I was mainly in sales marketing, a term that means different things. Business development is one. I loved many parts of the job, particularly the technicality and being at the cutting edge of the financial market with innovative solutions.
I used to deal with institutional clients, mainly in the field of alternatives and derivatives, and investment products.
But not all commercial roles were client-facing. For example, I used to work in the structuring team of Deutsche Bank, and my role was to educate the sales force about our latest products and innovations.
I'm also glad these days are gone because I'd tell my friends and relatives to stay away from most of the products I was selling or helping to commercialize. Clearly, the incentives we had were to boost the margin, the p and l of the bank, not to care about, not to care about the financial well-being and welfare, not to care about our clients' wealth.
It's very difficult to work in financial markets and be focused on the client's long-term best interest. This is, however, my purpose here, and I'm able to do that because I'm fiercely independent.

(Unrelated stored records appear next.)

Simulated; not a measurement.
{"formula": "C7H5AgN2", "space_group": "P2_1/c", "property": "relaxed structure and formation energy", "method": {"name": "r²SCAN+rVV10", "program": "dft", "known_error": "On molecular and organic crystals with hydrogen in our tests, none with a Hubbard U, it put 14 formation energies 0.1 eV per atom below their measured enthalpies, and made volumes 5% too small, on average. Its competing phases and elements may have used any of our builds. Put on one zero, their energies agreed within 0.13 meV per atom in nine of ten, but about one magnetic run in fifty ended in another state."}, "notes": ["The hull is built from a list of measured and predicted phases of these elements, in the same method. Most of those were relaxed by a learned potential and then loosely by DFT, which in a few left the potential's cell as it was.", "In our tests the cohesive energies of 22 transition metals missed by 0.4 eV per atom on average, and a compound carries its elements' errors in proportion.", "The formation energy leaves out zero-point energy, which matters with so much hydrogen.", "An organic compound can lie far above the hull and still keep, since its bonds change only over high barriers.", "The groups are judged by their atoms' distances, and leave out bonds to metals.", "A label such as C1 counts that element's sites, in the structure's order.", "The formation energy is relative to fcc Ag, graphite, N₂ molecules and H₂ molecules.", "Our list of phases has no other structure of this formula, so none was compared.", "The gap in r²SCAN+rVV10 is typically 20 to 30% too narrow, by our tests."], "values": {"formation_energy_eV_per_atom": 0.044, "energy_above_hull_meV_per_atom": 209, "cohesive_energy_eV_per_atom": 5.18, "band_gap_eV": 3.22, "gap_is_direct": false, "least_direct_gap_eV": 3.58, "density_g_per_cm3": 2.52, "volume_Å3_per_atom": 9.89, "magnetic_order": "none", "covalent_groups_of_non_metals_per_formula_unit": {"C7H5N2": 1}, "dimensions_of_bonding": 1, "is_polar": false, "nearest_neighbours_Å": {"C–H": 1.08, "C–N": 1.34, "Ag–N": 2.09}, "neighbours": {"Ag": "2 N at 2.09 Å (168° apart)", "C1, C2, C4 and C5": "1 H at 1.08 to 1.09 Å and 2 C at 1.39 to 1.41 Å (C–C–C 118 to 121°)", "C3 and C6": "1 N at 1.38 Å and 2 C at 1.39 to 1.41 Å", "C7": "1 H at 1.08 Å and 2 N at 1.34 Å (N–C–N 115°)", "N1 and N2": "2 C at 1.34 to 1.38 Å (105° apart) and 1 Ag at 2.09 Å", "H1, H2, H3, H4 and H5": "1 C at 1.08 to 1.09 Å"}, "lowest_mixture_of_other_formulas": [{"formula": "C", "share_of_atoms": 0.45}, {"formula": "NH3", "space_group": "P2_13", "share_of_atoms": 0.4, "formation_energy_eV_per_atom": -0.365, "structure_is_from": "the Materials Project"}, {"formula": "C3H6N6", "space_group": "P2_1/c", "share_of_atoms": 0.083, "formation_energy_eV_per_atom": -0.23}, {"formula": "Ag", "share_of_atoms": 0.067}], "energy_above_that_mixture_meV_per_atom": 209}, "structure": {"cell": {"a": 4.359, "b": 12.323, "c": 11.446, "beta": 105.09}, "sites": [["Ag", "4e", 0.1032, 0.2358, 0.0921], ["C", "4e", 0.0567, 0.014, 0.3374], ["C", "4e", 0.1092, 0.0358, 0.8755], ["C", "4e", 0.1212, 0.6168, 0.6492], ["C", "4e", 0.1375, 0.5297, 0.2804], ["C", "4e", 0.2879, 0.5664, 0.8625], ["C", "4e", 0.3209, 0.6312, 0.7666], ["C", "4e", 0.4415, 0.7507, 0.1475], ["N", "4e", 0.2013, 0.694, 0.575], ["N", "4e", 0.4755, 0.2158, 0.7373], ["H", "4e", 0.0212, 0.0651, 0.4102], ["H", "4e", 0.2606, 0.025, 0.9662], ["H", "4e", 0.3187, 0.5923, 0.2964], ["H", "4e", 0.4415, 0.578, 0.9528], ["H", "4e", 0.4399, 0.1838, 0.3835]], "relaxed_in": "r²SCAN+rVV10", "before_relaxation": {"source": "a measured one from the Crystallography Open Database", "space_group": "P2_1/c", "cell": {"a": 4.517, "b": 12.351, "c": 11.613, "beta": 106.55}, "sites": [["Ag", "4e", 0.1086, 0.2377, 0.0954], ["C", "4e", 0.0623, 0.0111, 0.3321], ["C", "4e", 0.1136, 0.041, 0.8784], ["C", "4e", 0.1151, 0.6205, 0.6468], ["C", "4e", 0.1348, 0.5246, 0.2841], ["C", "4e", 0.2913, 0.5674, 0.857], ["C", "4e", 0.3172, 0.633, 0.7629], ["C", "4e", 0.4303, 0.7491, 0.1454], ["N", "4e", 0.1896, 0.6975, 0.5732], ["N", "4e", 0.4822, 0.2166, 0.7406], ["H", "4e", 0.048, 0.056, 0.406], ["H", "4e", 0.2465, 0.0323, 0.9553], ["H", "4e", 0.282, 0.577, 0.298], ["H", "4e", 0.4232, 0.576, 0.9341], ["H", "4e", 0.4685, 0.1895, 0.3835]]}}, "measured": ["Measured at an unlisted temperature: a = 4.517 Å, b = 12.351 Å, c = 11.613 Å and β = 106.55° (Lu et al., Dalton transactions, 2014; COD 7029683). The relaxed volume is 4.4% smaller. In the measured cell, the relaxed fractional coordinates put every atom but H within 0.09 Å of its measured place, and every H within 0.26 Å. A measured place of H is often rough, above all where it was found with X-rays, which hardly see H and put it too near the atom that it is bonded to."], "notes_on_the_results": {"notes": ["DFT reaches this structure both by itself and after a learned potential has taken the relaxation's first steps. No distortion of lower symmetry was looked for, except any that an order of spins or orbitals brings, so the crystal may be unstable against one.", "The strongest bonds, judged by their lengths, form chains, and the shortest contact between those is H–H at 2.12 Å. Between atoms other than H it is Ag–C at 3.10 Å.", "No moments survive from a start with parallel spins.", "The band gap is indirect, from the zone-boundary point k = (0.5, 0, 0) to a point near k = (0.01, 0, −0.36). The least direct gap lies at Γ. Here k is in the reciprocal axes of the conventional cell."]}, "run_times": {"relaxation_and_ground_state": ["The learned potential PET-MAD, first guess at the structure, which DFT may not use (60 atoms): 28 s on 4 vCPUs (AMD EPYC).", "r²SCAN+rVV10 single point, 2 runs (60 atoms, 20 k-points, spin-polarised): 15 to 16 s each on 16 vCPUs (AMD EPYC).", "r²SCAN+rVV10 relaxation, 4 runs (60 atoms): from 12 s (20 k-points, 2 steps) to 34 s (20 k-points, 13 steps) on 16 vCPUs (AMD EPYC), summing to 91 s.", "r²SCAN+rVV10 single point with band energies, 3 runs (60 atoms, 20 k-points): from 14 s (bands at 22 k-points) to 26 s (bands at 60 k-points) on 16 vCPUs (AMD EPYC), summing to 60 s.", "Together these used 50 vCPU-minutes."]}}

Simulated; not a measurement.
{"fragment": "CH2C(C)O", "formula": "C3H2O", "face": "Mo(321)", "about": "Part of a network of reactions for the thermal atomic layer deposition of Mo on itself. The slab was cut from the crystal at rev-vdW-DF2's lattice (a = 3.149 Å), and is 8.2 Å thick, with its lowest 45% of atoms held. It has narrow (110) terraces, between close-packed steps. In rev-vdW-DF2's tests of this slab with Cl, CO and an adatom, a finer k-mesh than the energies' moved an energy of adsorption by up to 0.02 eV (0.9%), a wider cell (where the site was the same) by 0.010 eV (0.5%), and more held layers by 0.007 eV (0.4%), where the percentages are of those energies' mean size.", "method": "Plane-wave PAW DFT. rev-vdW-DF2 made the structures and vibrations, from starts that learned potentials proposed, and r²SCAN+rVV10, optB88-vdW and RPBE are single points on those structures. optB88-vdW is close kin to rev-vdW-DF2, so their agreement shows little, and RPBE has no dispersion, so it binds large fragments too weakly. A star marks what is adsorbed. Each fragment is alone in its cell on a clean face, where a film that grows is crowded and rough. Energies are electronic, with no zero-point energy unless they say so. The slab is Mo66, with its lowest 30 atoms held, in a cell of 1.11 nm² by 25 Å, with a dipole correction. Its k-mesh is 2×2 shifted for structures and 3×3 for energies, which are extrapolated from a Gaussian smearing of 0.2 eV. Each energy had a search for lower electronic states. rev-vdW-DF2's also tested for a magnet, and the other methods have spin only where it found one. Free molecules and solids were relaxed in rev-vdW-DF2 too, in cells and meshes of their own, and each method has one cutoff for them and the slab. Atoms count as bonded within 1.22 times the sum of their covalent radii plus 0.1 Å, and hollows of different stacking aren't told apart.", "search": "The learned potential PET-MAD relaxed 112 starts, which were made by docking it at random sites. It then tried 64 changes to the lowest. Another learned potential relaxed 144 more starts. DFT relaxed 5 of the proposed structures.", "known_errors": ["Against 9 binding energies of H, O and small molecules on Ru, Rh and Ir, derived from measurements, the mean absolute error was 0.33 eV (29% of the mean size) in rev-vdW-DF2, 0.49 (43%) in r²SCAN+rVV10, 0.33 (29%) in optB88-vdW and 0.29 (25%) in RPBE. In rev-vdW-DF2, all of them were too strong. RPBE's error is mostly that of NH₃ and two alkanes, which it binds too weakly or not at all. In rev-vdW-DF2, 7 differences between them of over 0.2 eV (0.61 on average) were 25% off, and 100% had the right sign. So rev-vdW-DF2 missed our pass mark (0.2 eV and 25%, with differences under 50% off and 85% right in sign). Trends between faces are barely tested. No measured case had a halogen, a precursor or a large ligand, or was on Mo or a compound.", "A random 75 early fragments were searched again, about three times as hard and from another seed. In rev-vdW-DF2 that found a state over 0.1 eV lower (3% of a mean formation energy) in 6 of them, by at most 0.8 eV. The larger ones among them had had about 50 to 65 starts on PET-MAD, where later ones have 112."], "first_starts_that_became_something_else_on_PET-MAD": {"cyclo[C(O)CCH2]*": 3, "CCH2CO*": 1}, "formation_energy_eV": {"reaction": "3 CH4(g) + H2O(g) → CH2C(C)O* + 6 H2(g)", "rev-vdW-DF2": 1.68, "r²SCAN+rVV10": 1.95, "optB88-vdW": 1.69, "RPBE": 3.12, "range": "1.44 eV, 68% of their mean size (0.27 eV without RPBE)", "signs": "agree"}, "in_rev-vdW-DF2": {"bonded": "C to 3 Mo; C to 2 Mo; C to 1 Mo; O to 2 Mo", "bonds_to_the_slab_Å": {"C1–Mo(s)": [2.09, 2.17, 2.2], "C2–Mo(s)": [2.31, 2.63], "C3–Mo(s)": [2.29], "O6–Mo(s)": [2.07, 2.24]}, "own_bonds_Å": {"C1–C2": 1.44, "C2–C3": 1.45, "C3–H4": 1.09, "C3–H5": 1.1, "C2–O6": 1.41}, "bader_charge_e": -1.71, "bader_charges_e": {"C1": -0.82, "C2": 0.34, "C3": -0.24, "H4": 0.03, "H5": 0.04, "O6": -1.06}, "work_function_eV": {"clean": 4.45, "with_it": 4.47}, "d_band_centre_of_the_bonded_atoms_when_clean_eV": -0.19, "largest_move_of_a_slab_atom_Å": 0.17, "wavenumbers_cm-1": "183 233 250 307 345 425 492 539 592 659 838 855 968 1078 1253 1379 2988 3084", "poses_and_their_eV_above_it_on_the_structures_mesh": [["C to 4 Mo; C to 1 Mo (×2); O to 2 Mo", -0.01], ["C to 3 Mo; C to 2 Mo; C to 1 Mo; O to 2 Mo", 0.0], ["C to 4 Mo; C to 2 Mo; C to 1 Mo; O to 2 Mo", 0.0], ["C to 4 Mo; C to 3 Mo; C to 2 Mo; H to 1 Mo; O to 2 Mo", 0.1], ["C to 4 Mo; C to 1 Mo; C to 2 Mo; O to 1 Mo", 0.2]], "structure_Å": "C1 0.00 0.00 0.38; C2 -1.09 -0.51 1.17; C3 -2.25 0.20 1.68; H4 -2.27 1.29 1.57; H5 -2.61 -0.19 2.64; O6 -1.28 -1.87 1.45; Mo(s) -1.04 -0.58 -1.46; Mo(s) -0.04 1.89 -0.69; Mo(s) 1.84 -0.08 -0.60; Mo(s) -2.99 -1.31 0.12; Mo(s) -0.94 -3.31 0.01"}, "run_times": ["a search for a fragment's poses with the learned potential PET-MAD (72 atoms): 252 s on 16 vCPUs (AMD EPYC).", "relaxations with a learned potential, and not DFT (72 atoms): 17 s on one shared H100.", "rev-vdW-DF2 relaxation of a slab, 6 runs (66 to 72 atoms): 29 to 126 s each on 16 vCPUs (AMD EPYC, Intel Xeon).", "rev-vdW-DF2 single point on a slab, with a search for lower electronic states, 4 runs (66 to 72 atoms): 16 to 660 s each on 16 vCPUs (AMD EPYC, Intel Xeon).", "r²SCAN+rVV10 single point on a slab, with a search for lower electronic states, 2 runs (66 to 72 atoms): 117 to 185 s each on 16 vCPUs (AMD EPYC).", "optB88-vdW single point on a slab, with a search for lower electronic states, 2 runs (66 to 72 atoms): 36 to 124 s each on 16 vCPUs (AMD EPYC, Intel Xeon).", "RPBE single point on a slab, with a search for lower electronic states, 2 runs (66 to 72 atoms): 34 to 112 s each on 16 vCPUs (AMD EPYC, Intel Xeon).", "rev-vdW-DF2 force constants of an adsorbate by finite differences in the DFT code (72 atoms): 855 s on 16 vCPUs (Intel Xeon)."]}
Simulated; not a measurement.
{"formula": "Rb8Br3Cl4", "space_group": "C2/m", "property": "electric field gradients and quadrupole couplings", "method": {"name": "r²SCAN+rVV10", "program": "dft", "known_error": "In our tests on 74 crystals, none a known magnet or with a U, 83 quadrupole couplings lay typically 10% from the measured ones, but small ones can be far off, and in four salts with nearly degenerate d orbitals Fe's Mössbauer splittings were mostly 1.6 to 3 times too large."}, "notes": ["The gradients are for atoms at rest. Vzz is the tensor's principal value of largest size. A coupling is the size of eQVzz/h, for the isotope's tabulated quadrupole moment Q (Stone, IAEA, INDC(NDS)-0833, 2021). A site's number counts its element's sites in the structure's order.", "The gradients are those of the magnetic state, whose order, uneven filling of the orbitals or slight distortion can give a site a gradient or an asymmetry that the structure's symmetry forbids. Where it makes a site's atoms differ, the largest is given. An NQR line leaves out the hyperfine field of that order, which would split it.", "The remaining notes are on the crystal's structure and ground state.", "r²SCAN+rVV10 can choose the wrong magnetic order, or give one to a crystal that really has none."], "caution": "Some of these results are doubtful; see the notes after them.", "values": {"sites": {"Rb1": {"Vzz_1e21_V_per_m2": -0.54, "asymmetry": 1.0, "isotope": "87Rb", "quadrupole_coupling_size_MHz": 1.73, "highest_NQR_line_MHz": 1.0}, "Rb2": {"Vzz_1e21_V_per_m2": 1.77, "asymmetry": 0.57, "isotope": "87Rb", "quadrupole_coupling_size_MHz": 5.7, "highest_NQR_line_MHz": 3.0}, "Rb3": {"Vzz_1e21_V_per_m2": 1.61, "asymmetry": 0.31, "isotope": "87Rb", "quadrupole_coupling_size_MHz": 5.19, "highest_NQR_line_MHz": 2.63}, "Rb4": {"Vzz_1e21_V_per_m2": 1.92, "asymmetry": 0.26, "isotope": "87Rb", "quadrupole_coupling_size_MHz": 6.2, "highest_NQR_line_MHz": 3.13}, "Br1": {"Vzz_1e21_V_per_m2": 0.42, "asymmetry": 0.14, "isotope": "79Br", "quadrupole_coupling_size_MHz": 3.16, "highest_NQR_line_MHz": 1.58}, "Br2": {"Vzz_1e21_V_per_m2": 0.58, "asymmetry": 0.9, "isotope": "79Br", "quadrupole_coupling_size_MHz": 4.36, "highest_NQR_line_MHz": 2.46}, "Cl1": {"Vzz_1e21_V_per_m2": 0.22, "asymmetry": 0.61, "Vzz_axis": "along c", "isotope": "35Cl", "quadrupole_coupling_size_MHz": 0.434, "highest_NQR_line_MHz": 0.23}, "Cl2": {"Vzz_1e21_V_per_m2": -0.2, "asymmetry": 0.99, "isotope": "35Cl", "quadrupole_coupling_size_MHz": 0.394, "highest_NQR_line_MHz": 0.227}, "Cl3": {"Vzz_1e21_V_per_m2": 0.29, "asymmetry": 0.86, "Vzz_axis": "at 43° to its shortest bond (to Rb)", "isotope": "35Cl", "quadrupole_coupling_size_MHz": 0.569, "highest_NQR_line_MHz": 0.317}}}, "structure": {"cell": {"a": 13.415, "b": 13.419, "c": 9.487, "beta": 134.97}, "sites": [["Rb", "4g", 0, 0.2541, 0], ["Rb", "4h", 0, 0.2531, 0.5], ["Rb", "4i", 0.2567, 0, 0.5079], ["Rb", "4i", 0.2578, 0, 0.0072], ["Br", "2a", 0, 0, 0], ["Br", "4e", 0.25, 0.25, 0], ["Cl", "2b", 0, 0.5, 0], ["Cl", "2d", 0, 0.5, 0.5], ["Cl", "4f", 0.25, 0.25, 0.5]], "relaxed_in": "r²SCAN+rVV10", "starting_structure": "a calculated one from the Alexandria database"}, "ground_state": {"method": "r²SCAN+rVV10", "program": "dft", "energy_above_hull_meV_per_atom": 32, "magnetic_order": "ferromagnetic", "kind_of_order_is_decided_in_this_method": false}, "notes_on_the_results": {"notes": ["By Löwdin's projections, Cl1's p orbital along the axis of Vzz holds 1.94 electrons, and the two across it 1.94 each on average; Cl2's p orbital along the axis of Vzz holds 1.94 electrons, and the two across it 1.94 each on average; Cl3's p orbital along the axis of Vzz holds 1.94 electrons, and the two across it 1.94 each on average. These counts move charge from anions to cations, so they compare only between sites with like neighbours, and to about 0.03 electron. In our tests an imbalance of under 0.2 electron followed the gradient poorly.", "Where the asymmetry is near 1, Vzz's sign and axis say little.", "The remaining notes are on the crystal's structure and ground state.", "The magnetic order is undecided, since a rougher run with opposed spins, which are slight within the atomic spheres, ended near or below parallel spins and wasn't followed up.", "In r²SCAN+rVV10, a gap as narrow as this crystal's is often half the real one, or less."]}, "run_times": {"this_property": ["r²SCAN+rVV10 single point with electric field gradients (15 atoms, 4×4×4 k-mesh, spin-polarised): 51 s on 16 vCPUs (Intel Xeon).", "r²SCAN+rVV10 single point (15 atoms, 4×4×4 k-mesh, spin-polarised): 84 s on 16 vCPUs (Intel Xeon).", "Together these used 36 vCPU-minutes."]}}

Obviously, if I'm still here, it's not because it's obviously because I don't believe finance is evil. Like the Nobel Prize, Schiller said: finance is a technology that can be used for good or evil.
So as private investors, we may not have salespeople calling us with a pitch, but the investment opportunities we see are still subject to pitches and narratives. The information we see on the internet is not unbiased. It's still heavily influenced by what the industry is trying to push, and the narratives that dominate are not always beneficial. So we want to counteract that with a few principles that will guide this course.
No outside influence from product providers, although we might feature some of their expertise in a qualified way.
A beginner's mindset, this is something you might hear about from Zen Buddhism, but we're not going philosophical here. However, we want to look at asset classes by trying to abstract from everything we think we know.
Practical advice that can be applied in real life with tools that you can have access to, and if possible, free ones.